_Work instructions_
Among the lines of data below, reproduce only those from the one with "1. ullmannite-type IrBiS: DD-PBE0+SOC" through the one with "8. CN (Pnnm), +1%", exactly as they stand, both ends included.

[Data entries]
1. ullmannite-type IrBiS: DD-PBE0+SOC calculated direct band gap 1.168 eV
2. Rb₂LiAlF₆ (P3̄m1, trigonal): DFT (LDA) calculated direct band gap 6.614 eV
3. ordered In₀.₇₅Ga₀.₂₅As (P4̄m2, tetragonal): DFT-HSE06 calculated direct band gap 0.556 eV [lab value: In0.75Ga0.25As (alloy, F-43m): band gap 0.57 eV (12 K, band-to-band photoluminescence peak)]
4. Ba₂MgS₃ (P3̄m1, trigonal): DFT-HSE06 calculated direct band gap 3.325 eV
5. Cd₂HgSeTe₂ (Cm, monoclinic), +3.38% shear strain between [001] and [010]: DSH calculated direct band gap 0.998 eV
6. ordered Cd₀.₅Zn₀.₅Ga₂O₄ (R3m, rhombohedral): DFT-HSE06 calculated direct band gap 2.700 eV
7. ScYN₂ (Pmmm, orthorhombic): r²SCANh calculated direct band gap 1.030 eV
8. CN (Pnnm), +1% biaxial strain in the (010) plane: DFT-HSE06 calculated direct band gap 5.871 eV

...

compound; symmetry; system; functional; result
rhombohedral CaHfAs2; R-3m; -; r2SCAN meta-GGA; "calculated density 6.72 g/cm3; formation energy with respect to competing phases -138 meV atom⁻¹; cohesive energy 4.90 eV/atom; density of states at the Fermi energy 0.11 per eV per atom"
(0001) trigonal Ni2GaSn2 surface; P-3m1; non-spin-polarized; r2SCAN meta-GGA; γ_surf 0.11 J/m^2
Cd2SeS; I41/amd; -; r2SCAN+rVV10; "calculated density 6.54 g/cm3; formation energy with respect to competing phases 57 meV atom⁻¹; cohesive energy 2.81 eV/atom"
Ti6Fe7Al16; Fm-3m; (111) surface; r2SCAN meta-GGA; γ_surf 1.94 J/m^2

_Exercise result_
1. ullmannite-type IrBiS: DD-PBE0+SOC calculated direct band gap 1.168 eV
2. Rb₂LiAlF₆ (P3̄m1, trigonal): DFT (LDA) calculated direct band gap 6.614 eV
3. ordered In₀.₇₅Ga₀.₂₅As (P4̄m2, tetragonal): DFT-HSE06 calculated direct band gap 0.556 eV [lab value: In0.75Ga0.25As (alloy, F-43m): band gap 0.57 eV (12 K, band-to-band photoluminescence peak)]
4. Ba₂MgS₃ (P3̄m1, trigonal): DFT-HSE06 calculated direct band gap 3.325 eV
5. Cd₂HgSeTe₂ (Cm, monoclinic), +3.38% shear strain between [001] and [010]: DSH calculated direct band gap 0.998 eV
6. ordered Cd₀.₅Zn₀.₅Ga₂O₄ (R3m, rhombohedral): DFT-HSE06 calculated direct band gap 2.700 eV
7. ScYN₂ (Pmmm, orthorhombic): r²SCANh calculated direct band gap 1.030 eV
8. CN (Pnnm), +1% biaxial strain in the (010) plane: DFT-HSE06 calculated direct band gap 5.871 eV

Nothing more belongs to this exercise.